## Work order
According to the passage on the meeting between Sen. John Kerry and Cardinal Theodore McCarrick, how long did the session last?

Greg Popcak's satirical "transcript" of yesterday's closed-door consult between Sen. John Kerry and Cardinal Theodore McCarrick is beginning to look more and more like a journalistic scoop.
Consider these all too predictible signs from an Associated Press wire story issued today.
"The presumptive Democratic nominee and McCarrick declined to comment after the 45-minute session, with Kerry telling aides that the meeting was "completely personal and private, " according to spokesman David Wade.
Privacy, of course, if we are to believe the improbable case that the outspoken Catholic rebel sought confession or personal spiritual counsel from his Emminence rather than political advantage, but the fact still remains that a public challenge to the teaching authority of Holy Mother Church and a public scandal to her good name demands a public response from the heirs of the Apostles entrusted to safguard the deposit of faith.

## Entries shown

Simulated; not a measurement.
{"formula": "YTe2", "space_group": "P4/nmm", "property": "band gap", "method": {"name": "HSE06, without phonons or spin–orbit coupling, but for the values that name the coupling", "program": "dft", "known_error": "In our tests HSE06 closed several narrow gaps, of up to 0.3 eV, and an optical one of 0.75 eV. A zero can also be false where the real crystal has a lower symmetry."}, "notes": ["The calculation keeps the crystal's symmetry, so it could miss a gap that needs orbitals or charges to order, or atoms to pair.", "The remaining notes are on the crystal's structure and ground state.", "A real form can lie above another if it is made at high pressure or temperature. DFT can also misrank two forms, as r²SCAN puts rutile above anatase, and hcp Co above bcc."], "values": {"band_gap_eV": 0.0, "band_gap_with_spin_orbit_eV": 0.0}, "structure": {"origin_choice": 2, "cell": {"a": 4.428, "c": 8.847}, "sites": [["Y", "2c", 0.25, 0.25, 0.271], ["Te", "2a", 0.75, 0.25, 0], ["Te", "2c", 0.25, 0.25, 0.6286]], "relaxed_in": "r²SCAN+rVV10", "starting_structure": "a calculated one from the Materials Project"}, "ground_state": {"method": "r²SCAN+rVV10", "program": "dft", "energy_above_hull_meV_per_atom": 40, "band_gap_eV": 0.0, "band_gap_with_spin_orbit_eV": 0.0, "magnetic_order": "none"}, "notes_on_the_results": {"notes": ["When HSE06 is made self-consistent with spin–orbit coupling, there is still no gap.", "The remaining notes are on the crystal's structure and ground state.", "Another structure of this formula, one from Alexandria in space group Immm, lies 19 meV per atom below the crystal."]}, "run_times": {"this_property": ["HSE06 single point with band energies (6 atoms, 108 k-points, bands at 3 k-points): 46 s on 16 vCPUs (AMD EPYC).", "r²SCAN+SOC single point with band energies (6 atoms, 192 k-points, with a search for the band edges over many further k-points): 61 s on 16 vCPUs (AMD EPYC).", "HSE06+SOC single point (6 atoms, 108 k-points): 3.8 min on 16 vCPUs (AMD EPYC).", "r²SCAN single point, 2 runs (6 atoms): 3 s (75 k-points) and 11 s (512 k-points) on 4 vCPUs (AMD EPYC).", "r²SCAN single point with band energies (6 atoms, 294 k-points, bands at 144 k-points): 22 s on 4 vCPUs (AMD EPYC).", "Together these used 92 vCPU-minutes."]}}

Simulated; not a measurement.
{"formula": "Ag2VF8", "space_group": "C2/m", "property": "relaxed structure and formation energy", "method": {"name": "r²SCAN+rVV10", "program": "dft", "known_error": "On layered crystals in our tests, it missed measured formation enthalpies by 0.08 eV per atom and volumes by 1.9% on average; but in 131 F-rich crystals, r²SCAN+rVV10, mostly without a U, made every volume smaller than the measured one, by 6% on average. Its competing phases and elements may have used one too. Put on one zero, their energies agreed within 0.13 meV per atom in nine of ten, but about one magnetic run in fifty ended in another state."}, "notes": ["A learned potential took the relaxation's first steps, and DFT finished it. No distortion of lower symmetry was looked for, except any that an order of spins or orbitals brings, so the crystal may be unstable against one.", "The hull is built from a list of measured and predicted phases of these elements, in the same method. Most of those were relaxed by a learned potential and then loosely by DFT, which in a few left the potential's cell as it was.", "In our tests the cohesive energies of 22 transition metals missed by 0.4 eV per atom on average, and a compound carries its elements' errors in proportion.", "The states at the Fermi level are averaged over about 0.1 eV.", "A label such as F1 counts that element's sites, in the structure's order.", "The formation energy is relative to fcc Ag, bcc V and F₂ molecules.", "Our list of phases has no other structure of this formula, so none was compared.", "Without a U, r²SCAN+rVV10 can turn an insulating oxide or halide with moments into a metal.", "r²SCAN+rVV10 can give a metal moments that are too large, or that the real one lacks, and can choose the wrong order."], "caution": "Some of these results are doubtful; see the notes after them.", "structure": {"cell": {"a": 9.34, "b": 7.376, "c": 4.392, "beta": 105.76}, "sites": [["Ag", "4i", 0.3576, 0, 0.6768], ["V", "2a", 0, 0, 0], ["F", "4i", 0.1196, 0, 0.7487], ["F", "4i", 0.392, 0, 0.2007], ["F", "8j", 0.1145, 0.1713, 0.2353]], "relaxed_in": "r²SCAN+rVV10", "before_relaxation": {"source": "a calculated one from the Alexandria database", "space_group": "C2/m", "cell": {"a": 9.944, "b": 7.692, "c": 4.465, "beta": 91.67}, "sites": [["Ag", "4i", 0.3734, 0, 0.7495], ["V", "2a", 0, 0, 0], ["F", "4i", 0.1445, 0, 0.7526], ["F", "4i", 0.3966, 0, 0.2521], ["F", "8j", 0.0828, 0.1679, 0.2227]]}}, "values": {"formation_energy_eV_per_atom": -2.196, "energy_above_hull_meV_per_atom": 41, "cohesive_energy_eV_per_atom": 3.87, "band_gap_eV": 0.0, "states_at_fermi_level_per_eV_per_atom": 0.12, "unenhanced_sommerfeld_coefficient_mJ_per_K2_per_mol_of_atoms": 0.27, "density_g_per_cm3": 4.77, "volume_Å3_per_atom": 13.24, "magnetic_order": "ferromagnetic", "kind_of_order_is_decided_in_this_method": false, "net_moment_μB_per_formula_unit": 1.0, "dimensions_of_bonding": 3, "is_polar": false, "nearest_neighbours_Å": {"V–F": 1.77, "Ag–F": 2.2}, "neighbours": {"Ag": "8 F (6 at 2.20 to 2.46 and 2 at 2.85 Å) [distorted AgF₈ triangular dodecahedron]", "V": "6 F (2 at 1.77 and 4 at 1.79 Å) [VF₆ octahedron]", "F1": "1 V at 1.77 Å and 1 Ag at 2.33 Å (V–F–Ag 151°)", "F2": "3 Ag (1 at 2.20, 1 at 2.24 and 1 at 2.25 Å)", "F3": "1 V at 1.79 Å and 2 Ag at 2.46 and 2.85 Å"}, "shortest_distances_of_other_pairs_Å": {"Ag–Ag": 3.32, "Ag–V": 3.82}, "lowest_mixture_of_other_formulas": [{"formula": "AgVF6", "space_group": "R-3", "share_of_atoms": 0.727, "formation_energy_eV_per_atom": -2.573, "structure_is_from": "Alexandria"}, {"formula": "AgF2", "space_group": "Pbca", "share_of_atoms": 0.273, "formation_energy_eV_per_atom": -1.343, "structure_is_from": "the Materials Project"}], "energy_above_that_mixture_meV_per_atom": 41}, "notes_on_the_results": {"notes": ["The crystal's relaxation moved far from the starting structure.", "Through its 8 F, Ag shares edges with 4 Ag and 1 V, and corners with 2 Ag and 3 V. Through its 6 F, V shares edges with 2 Ag, and corners with 6 Ag.", "The magnetic order is undecided, since the lowest states are too close to rank with confidence."]}, "run_times": {"relaxation_and_ground_state": ["The learned potential PET-OMat, first guess at the structure, which DFT may not use (11 atoms): 10 s on 4 vCPUs (AMD EPYC).", "r²SCAN+rVV10 single point, 2 runs (11 atoms): 10 s (200 k-points, light settings) and 15 s (54 k-points, spin-polarised) on 4 vCPUs (AMD EPYC).", "r²SCAN+rVV10 single point, 20 runs (spin-polarised): from 7 s (11 atoms, 200 k-points, light settings) to 42 s (22 atoms, 330 k-points) on 16 vCPUs (AMD EPYC), summing to 4.7 min.", "r²SCAN+rVV10 relaxation, 4 runs (spin-polarised): from 29 s (11 atoms, 288 k-points, 6 steps) to 94 s (22 atoms, 112 k-points, 14 steps) on 16 vCPUs (AMD EPYC), summing to 3.5 min.", "r²SCAN+rVV10 single point with band energies, 3 runs (11 atoms, 660 k-points, spin-polarised): from 17 s (bands at 15 k-points) to 30 s (bands at 436 k-points) on 16 vCPUs (AMD EPYC), summing to 71 s.", "Together these used 2.5 vCPU-hours."]}}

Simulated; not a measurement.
{"material": "amorphous Hf₀.₇Ga₀.₃O₁.₃₅N₀.₃₄ on 4H-SiC", "family": "amorphous insulators on GaN and silicon carbide", "design": {"channel": "4H-SiC", "host": "Hf", "guest": "Ga", "share": 0.3, "nitrogen": 0.2}, "what": "one periodic stack of amorphous Hf₀.₇Ga₀.₃O₁.₃₅N₀.₃₄ and 4H-SiC(0001), with two interfaces", "formula": "Ga11Hf26C120H24N15O58Si120", "method": "Quenched from the melt with the learned potential PET-MAD, and partly relaxed in r²SCAN with the channel's inner planes held. The barriers use this stack's line-up, HSE06 edges for the channel, and dielectric-dependent PBE0 edges for the vibrating glass. The channel is two mirrored halves, whose backs are capped with hydrogen and face each other across a gap.", "check_against_measurements": {"summary": "Barriers for holes were compared with 18 photoemission values from three groups, mostly of simple oxides on GaN. A change of insulator within one group's values was 0.63 eV off, against 1.03 eV for predicting no change, but among the metal oxides alone it was hardly better than predicting no change. Barriers for electrons failed the same check (1.6 eV off, no better than no change), and oxynitrides, the interface's own dipole and the other properties are unchecked.", "properties": {"barrier for holes": {"bar": "missed, with an error in a change of 0.63 eV, where 0.5 was allowed and predicting no change gives 1.03", "least_change_taken_as_resolved": "0.65 eV"}}, "failed": {"barrier for electrons": "an error in a change of 1.63 eV, against a bar of 0.50 and 1.60 for predicting no change"}}, "known_limit": "Against 12 measured cases on GaN and SiC, ten of this method's conduction edges were within about 0.8 eV, as often high as low. MgO's was about 3 eV too low, and that of an oxide of Al and Ti 1.5 eV too high. So a change in the barrier for electrons between insulators was no better than predicting none.", "caveats": ["By our own rule, a cell is partly crystallised if its cations' strongest Bragg peak is over half a perfect crystal's. Glassy ones have 0.15 to 0.4 of it, and some lie between.", "The hybrid's gaps of these glasses can miss those of real films by about 2 eV either way. Silica's is 9.9 eV against a measured 8.9 (Afanas'ev and Stesmans, 2000), and MgO's barriers on GaN are 2.3 eV for holes and 0.1 for electrons, against a measured 1.2 and 2.8 (Supardan and colleagues, 2019)."], "against_photoemission": "This very pair wasn't compared. In the check's HfO₂ on 4H-SiC, the insulator's conduction edge over the channel's valence edge is 0.23 eV above one group's measured value, and the barrier for holes is 0.57 eV above one group's measured value. Nitrogen moves the valence edge, and this design may miss by another amount.", "quench_ps": 13.8, "partly_crystallised": false, "strongest_bragg_peak_of_the_cations": 0.269, "barriers_ev": {"electrons": 0.086, "holes": 1.364}, "r2scan_gap_at_one_k_point_ev": 2.515, "largest_force_left_ev_angstrom": 0.057, "structure_from_learned_potential": {"lattice_angstrom": [[9.228, 5.328, 0.0], [-9.228, 5.328, 0.0], [0.0, 0.0, 43.57]], "sites_fractional": [["Si", 0.9963, 0.4998, 0.6277], ["Si", 0.166, 0.8375, 0.6307], ["Si", 0.9967, 0.0018, 0.631], ["Si", 0.1683, 0.3372, 0.63], ["Si", 0.331, 0.6685, 0.6269], ["Si", 0.3359, 0.1688, 0.6297], ["Si", 0.4969, 0.5029, 0.6286], ["Si", 0.6637, 0.8348, 0.6289], ["Si", 0.501, 0.0019, 0.6292], ["Si", 0.6656, 0.3388, 0.6294], ["Si", 0.8345, 0.6701, 0.6294], ["Si", 0.8318, 0.1677, 0.6278], ["C", 0.1631, 0.6693, 0.6148], ["C", 0.333, 0.0006, 0.6149], ["C", 0.1657, 0.1676, 0.6165], ["C", 0.3323, 0.5015, 0.6137], ["C", 0.4992, 0.8355, 0.6141], ["C", 0.4988, 0.3368, 0.6147], ["C", 0.6661, 0.6685, 0.6151], ["C", 0.8324, 0.0012, 0.6147], ["C", 0.6662, 0.1704, 0.6149], ["C", 0.8326, 0.5033, 0.614], ["C", 0.0002, 0.8375, 0.6159], ["C", 0.0001, 0.3341, 0.6148], ["Si", 0.1657, 0.6676, 0.5712], ["Si", 0.333, 0.9998, 0.5715], ["Si", 0.1663, 0.1665, 0.5721], ["Si", 0.3332, 0.4997, 0.5708], ["Si", 0.5001, 0.834, 0.571], ["Si", 0.4997, 0.3339, 0.5713], ["Si", 0.6665, 0.6667, 0.5714], ["Si", 0.8334, 0.0001, 0.5712], ["Si", 0.6664, 0.1674, 0.5713], ["Si", 0.833, 0.5006, 0.571], ["Si", 0.0003, 0.8342, 0.5718], ["Si", 0.0002, 0.3334, 0.5712], ["C", 0.1667, 0.5, 0.5569], ["C", 0.3333, 0.8333, 0.5569], ["C", 0.1667, 1.0, 0.5569], ["C", 0.3333, 0.3333, 0.5569], ["C", 0.5, 0.6667, 0.5569], ["C", 0.5, 0.1667, 0.5569], ["C", 0.6667, 0.5, 0.5569], ["C", 0.8333, 0.8333, 0.5569], ["C", 0.6667, 1.0, 0.5569], ["C", 0.8333, 0.3333, 0.5569], ["C", 0.0, 0.6667, 0.5569], ["C", 0.0, 0.1667, 0.5569], ["Si", 0.1667, 0.5, 0.5134], ["Si", 0.3333, 0.8333, 0.5134], ["Si", 0.1667, 1.0, 0.5134], ["Si", 0.3333, 0.3333, 0.5134], ["Si", 0.5, 0.6667, 0.5134], ["Si", 0.5, 0.1667, 0.5134], ["Si", 0.6667, 0.5, 0.5134], ["Si", 0.8333, 0.8333, 0.5134], ["Si", 0.6667, 1.0, 0.5134], ["Si", 0.8333, 0.3333, 0.5134], ["Si", 0.0, 0.6667, 0.5134], ["Si", 0.0, 0.1667, 0.5134], ["C", 0.1667, 0.6667, 0.4989], ["C", 0.3333, 0.0, 0.4989], ["C", 0.1667, 0.1667, 0.4989], ["C", 0.3333, 0.5, 0.4989], ["C", 0.5, 0.8333, 0.4989], ["C", 0.5, 0.3333, 0.4989], ["C", 0.6667, 0.6667, 0.4989], ["C", 0.8333, 0.0, 0.4989], ["C", 0.6667, 0.1667, 0.4989], ["C", 0.8333, 0.5, 0.4989], ["C", 0.0, 0.8333, 0.4989], ["C", 0.0, 0.3333, 0.4989], ["Si", 0.1667, 0.6667, 0.4556], ["Si", 0.3333, 0.0, 0.4556], ["Si", 0.1667, 0.1667, 0.4556], ["Si", 0.3333, 0.5, 0.4556], ["Si", 0.5, 0.8333, 0.4556], ["Si", 0.5, 0.3333, 0.4556], ["Si", 0.6667, 0.6667, 0.4556], ["Si", 0.8333, 0.0, 0.4556], ["Si", 0.6667, 0.1667, 0.4556], ["Si", 0.8333, 0.5, 0.4556], ["Si", 0.0, 0.8333, 0.4556], ["Si", 0.0, 0.3333, 0.4556], ["C", 1.0, 0.5, 0.4413], ["C", 0.1667, 0.8333, 0.4413], ["C", 0.0, 0.0, 0.4413], ["C", 0.1667, 0.3333, 0.4413], ["C", 0.3333, 0.6667, 0.4413], ["C", 0.3333, 0.1667, 0.4413], ["C", 0.5, 0.5, 0.4413], ["C", 0.6667, 0.8333, 0.4413], ["C", 0.5, 1.0, 0.4413], ["C", 0.6667, 0.3333, 0.4413], ["C", 0.8333, 0.6667, 0.4413], ["C", 0.8333, 0.1667, 0.4413], ["Si", 1.0, 0.5, 0.3978], ["Si", 0.1667, 0.8333, 0.3978], ["Si", 0.0, 0.0, 0.3978], ["Si", 0.1667, 0.3333, 0.3978], ["Si", 0.3333, 0.6667, 0.3978], ["Si", 0.3333, 0.1667, 0.3978], ["Si", 0.5, 0.5, 0.3978], ["Si", 0.6667, 0.8333, 0.3978], ["Si", 0.5, 1.0, 0.3978], ["Si", 0.6667, 0.3333, 0.3978], ["Si", 0.8333, 0.6667, 0.3978], ["Si", 0.8333, 0.1667, 0.3978], ["C", 0.1667, 0.6667, 0.3833], ["C", 0.3333, 0.0, 0.3833], ["C", 0.1667, 0.1667, 0.3833], ["C", 0.3333, 0.5, 0.3833], ["C", 0.5, 0.8333, 0.3833], ["C", 0.5, 0.3333, 0.3833], ["C", 0.6667, 0.6667, 0.3833], ["C", 0.8333, 0.0, 0.3833], ["C", 0.6667, 0.1667, 0.3833], ["C", 0.8333, 0.5, 0.3833], ["C", 0.0, 0.8333, 0.3833], ["C", 0.0, 0.3333, 0.3833], ["H", 0.1667, 0.6667, 0.3588], ["H", 0.3333, 0.0, 0.3588], ["H", 0.1667, 0.1667, 0.3588], ["H", 0.3333, 0.5, 0.3588], ["H", 0.5, 0.8333, 0.3588], ["H", 0.5, 0.3333, 0.3588], ["H", 0.6667, 0.6667, 0.3588], ["H", 0.8333, 0.0, 0.3588], ["H", 0.6667, 0.1667, 0.3588], ["H", 0.8333, 0.5, 0.3588], ["H", 0.0, 0.8333, 0.3588], ["H", 0.0, 0.3333, 0.3588], ["Si", 0.0007, 0.4989, 0.9981], ["Si", 0.167, 0.8339, 0.9994], ["Si", 0.9989, 1.0, 0.002], ["Si", 0.1691, 0.3348, 0.0018], ["Si", 0.3336, 0.6667, 0.0012], ["Si", 0.3309, 0.1652, 0.9999], ["Si", 0.4979, 0.5005, 0.9976], ["Si", 0.6682, 0.8343, 0.0006], ["Si", 0.4995, 0.9999, 0.9989], ["Si", 0.6615, 0.3339, 0.9979], ["Si", 0.8343, 0.6687, 0.9967], ["Si", 0.8309, 0.1663, 0.0009], ["C", 0.1655, 0.6655, 0.0139], ["C", 0.3332, 0.9997, 0.0142], ["C", 0.1666, 0.1669, 0.015], ["C", 0.3356, 0.5013, 0.0146], ["C", 0.5009, 0.8344, 0.0144], ["C", 0.4975, 0.3351, 0.0135], ["C", 0.6662, 0.6652, 0.0128], ["C", 0.8315, 0.0004, 0.0154], ["C", 0.6645, 0.1688, 0.0136], ["C", 0.8325, 0.4999, 0.0119], ["C", 0.999, 0.8318, 0.0142], ["C", 0.9999, 0.334, 0.0143], ["Si", 0.166, 0.6663, 0.0575], ["Si", 0.3333, 0.9999, 0.0575], ["Si", 0.1669, 0.1666, 0.0581], ["Si", 0.3345, 0.5004, 0.0579], ["Si", 0.5003, 0.8339, 0.0578], ["Si", 0.4998, 0.3341, 0.0572], ["Si", 0.6666, 0.6659, 0.057], ["Si", 0.8326, 0.9999, 0.0583], ["Si", 0.666, 0.1674, 0.0573], ["Si", 0.8332, 0.5001, 0.0565], ["Si", 0.9995, 0.8323, 0.0575], ["Si", 0.9998, 0.3339, 0.0577], ["C", 0.1667, 0.5, 0.0721], ["C", 0.3333, 0.8333, 0.0721], ["C", 0.1667, 1.0, 0.0721], ["C", 0.3333, 0.3333, 0.0721], ["C", 0.5, 0.6667, 0.0721], ["C", 0.5, 0.1667, 0.0721], ["C", 0.6667, 0.5, 0.0721], ["C", 0.8333, 0.8333, 0.0721], ["C", 0.6667, 1.0, 0.0721], ["C", 0.8333, 0.3333, 0.0721], ["C", 0.0, 0.6667, 0.0721], ["C", 0.0, 0.1667, 0.0721], ["Si", 0.1667, 0.5, 0.1156], ["Si", 0.3333, 0.8333, 0.1156], ["Si", 0.1667, 1.0, 0.1156], ["Si", 0.3333, 0.3333, 0.1156], ["Si", 0.5, 0.6667, 0.1156], ["Si", 0.5, 0.1667, 0.1156], ["Si", 0.6667, 0.5, 0.1156], ["Si", 0.8333, 0.8333, 0.1156], ["Si", 0.6667, 1.0, 0.1156], ["Si", 0.8333, 0.3333, 0.1156], ["Si", 0.0, 0.6667, 0.1156], ["Si", 0.0, 0.1667, 0.1156], ["C", 0.1667, 0.6667, 0.1301], ["C", 0.3333, 0.0, 0.1301], ["C", 0.1667, 0.1667, 0.1301], ["C", 0.3333, 0.5, 0.1301], ["C", 0.5, 0.8333, 0.1301], ["C", 0.5, 0.3333, 0.1301], ["C", 0.6667, 0.6667, 0.1301], ["C", 0.8333, 0.0, 0.1301], ["C", 0.6667, 0.1667, 0.1301], ["C", 0.8333, 0.5, 0.1301], ["C", 0.0, 0.8333, 0.1301], ["C", 0.0, 0.3333, 0.1301], ["Si", 0.1667, 0.6667, 0.1734], ["Si", 0.3333, 0.0, 0.1734], ["Si", 0.1667, 0.1667, 0.1734], ["Si", 0.3333, 0.5, 0.1734], ["Si", 0.5, 0.8333, 0.1734], ["Si", 0.5, 0.3333, 0.1734], ["Si", 0.6667, 0.6667, 0.1734], ["Si", 0.8333, 0.0, 0.1734], ["Si", 0.6667, 0.1667, 0.1734], ["Si", 0.8333, 0.5, 0.1734], ["Si", 0.0, 0.8333, 0.1734], ["Si", 0.0, 0.3333, 0.1734], ["C", 1.0, 0.5, 0.1877], ["C", 0.1667, 0.8333, 0.1877], ["C", 0.0, 0.0, 0.1877], ["C", 0.1667, 0.3333, 0.1877], ["C", 0.3333, 0.6667, 0.1877], ["C", 0.3333, 0.1667, 0.1877], ["C", 0.5, 0.5, 0.1877], ["C", 0.6667, 0.8333, 0.1877], ["C", 0.5, 1.0, 0.1877], ["C", 0.6667, 0.3333, 0.1877], ["C", 0.8333, 0.6667, 0.1877], ["C", 0.8333, 0.1667, 0.1877], ["Si", 1.0, 0.5, 0.2312], ["Si", 0.1667, 0.8333, 0.2312], ["Si", 0.0, 0.0, 0.2312], ["Si", 0.1667, 0.3333, 0.2312], ["Si", 0.3333, 0.6667, 0.2312], ["Si", 0.3333, 0.1667, 0.2312], ["Si", 0.5, 0.5, 0.2312], ["Si", 0.6667, 0.8333, 0.2312], ["Si", 0.5, 1.0, 0.2312], ["Si", 0.6667, 0.3333, 0.2312], ["Si", 0.8333, 0.6667, 0.2312], ["Si", 0.8333, 0.1667, 0.2312], ["C", 0.1667, 0.6667, 0.2456], ["C", 0.3333, 0.0, 0.2456], ["C", 0.1667, 0.1667, 0.2456], ["C", 0.3333, 0.5, 0.2456], ["C", 0.5, 0.8333, 0.2456], ["C", 0.5, 0.3333, 0.2456], ["C", 0.6667, 0.6667, 0.2456], ["C", 0.8333, 0.0, 0.2456], ["C", 0.6667, 0.1667, 0.2456], ["C", 0.8333, 0.5, 0.2456], ["C", 0.0, 0.8333, 0.2456], ["C", 0.0, 0.3333, 0.2456], ["H", 0.1667, 0.6667, 0.2702], ["H", 0.3333, 0.0, 0.2702], ["H", 0.1667, 0.1667, 0.2702], ["H", 0.3333, 0.5, 0.2702], ["H", 0.5, 0.8333, 0.2702], ["H", 0.5, 0.3333, 0.2702], ["H", 0.6667, 0.6667, 0.2702], ["H", 0.8333, 0.0, 0.2702], ["H", 0.6667, 0.1667, 0.2702], ["H", 0.8333, 0.5, 0.2702], ["H", 0.0, 0.8333, 0.2702], ["H", 0.0, 0.3333, 0.2702], ["N", 0.1256, 0.7034, 0.8905], ["N", 0.0562, 0.7226, 0.8248], ["Hf", 0.0846, 0.6489, 0.6988], ["O", 0.18, 0.3471, 0.9641], ["Hf", 0.6801, 0.7303, 0.7462], ["N", 0.5939, 0.7247, 0.8408], ["O", 0.6375, 0.3323, 0.96], ["O", 0.4734, 0.5928, 0.7281], ["O", 0.8602, 0.8678, 0.7206], ["O", 0.7906, 0.0785, 0.8479], ["Hf", 0.1827, 0.6152, 0.8166], ["Hf", 0.3582, 0.482, 0.7664], ["O", 0.6009, 0.2259, 0.7882], ["N", 0.7489, 0.5273, 0.8413], ["Hf", 0.1097, 0.0494, 0.881], ["O", 0.1969, 0.4062, 0.7331], ["O", 0.8488, 0.5467, 0.9037], ["Hf", 0.3543, 0.0148, 0.6932], ["N", 0.672, 0.3549, 0.6684], ["Hf", 0.2169, 0.2199, 0.8099], ["O", 0.7234, 0.7009, 0.9038], ["O", 0.2659, 0.0887, 0.8393], ["Ga", 0.3283, 0.7748, 0.7539], ["O", 0.2641, 0.6743, 0.7167], ["O", 0.9761, 0.995, 0.6694], ["O", 0.3491, 0.1633, 0.6668], ["Hf", 0.7985, 0.3052, 0.6948], ["O", 0.0092, 0.1052, 0.9119], ["N", 0.3606, 0.2674, 0.7702], ["Ga", 0.5127, 0.8431, 0.9424], ["O", 0.6394, 0.2562, 0.7286], ["Ga", 0.6812, 0.6247, 0.8175], ["Hf", 0.6669, 0.5024, 0.9259], ["O", 0.686, 0.5497, 0.7261], ["Ga", 0.2287, 0.911, 0.8229], ["O", 0.6302, 0.2217, 0.8498], ["O", 0.1621, 0.8246, 0.9621], ["Hf", 0.7005, 0.1208, 0.8822], ["Hf", 0.8543, 0.8803, 0.9324], ["O", 0.014, 0.0937, 0.7963], ["Hf", 0.9351, 0.6917, 0.8662], ["O", 0.3228, 0.6609, 0.6639], ["Hf", 0.3215, 0.5216, 0.6941], ["O", 0.5974, 0.2903, 0.9047], ["O", 0.4917, 0.503, 0.958], ["Hf", 0.8438, 0.9665, 0.8189], ["O", 0.8112, 0.7817, 0.788], ["O", 0.5022, 0.004, 0.6669], ["O", 0.0181, 0.745, 0.7288], ["Ga", 0.622, 0.7745, 0.8848], ["O", 0.332, 0.1608, 0.9625], ["O", 0.5718, 0.5507, 0.7801], ["O", 0.8488, 0.2641, 0.7821], ["Hf", 0.5993, 0.3756, 0.7599], ["Hf", 0.0055, 0.2651, 0.9358], ["Ga", 0.2974, 0.0701, 0.7563], ["O", 0.2013, 0.0392, 0.7189], ["O", 0.3462, 0.6685, 0.9634], ["Hf", 0.3297, 0.7769, 0.88], ["N", 0.5011, 0.9965, 0.9594], ["O", 0.1839, 0.3556, 0.6673], ["O", 0.9849, 0.4891, 0.6658], ["Hf", 0.4748, 0.2718, 0.8663], ["O", 0.6389, 0.8895, 0.7324], ["O", 0.7227, 0.955, 0.9048], ["Hf", 0.0819, 0.3793, 0.8687], ["N", 0.8348, 0.674, 0.9566], ["Hf", 0.6565, 0.0948, 0.759], ["O", 0.1221, 0.2248, 0.8543], ["Hf", 0.7888, 0.9847, 0.6973], ["O", 0.8185, 0.158, 0.7252], ["O", 0.8344, 0.6709, 0.6674], ["O", 0.1672, 0.9324, 0.7833], ["Hf", 0.023, 0.671, 0.9336], ["Ga", 0.5038, 0.8124, 0.8142], ["O", 0.8389, 0.1693, 0.9635], ["O", 0.6713, 0.8377, 0.9623], ["O",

## Response area
The session lasted 45 minutes.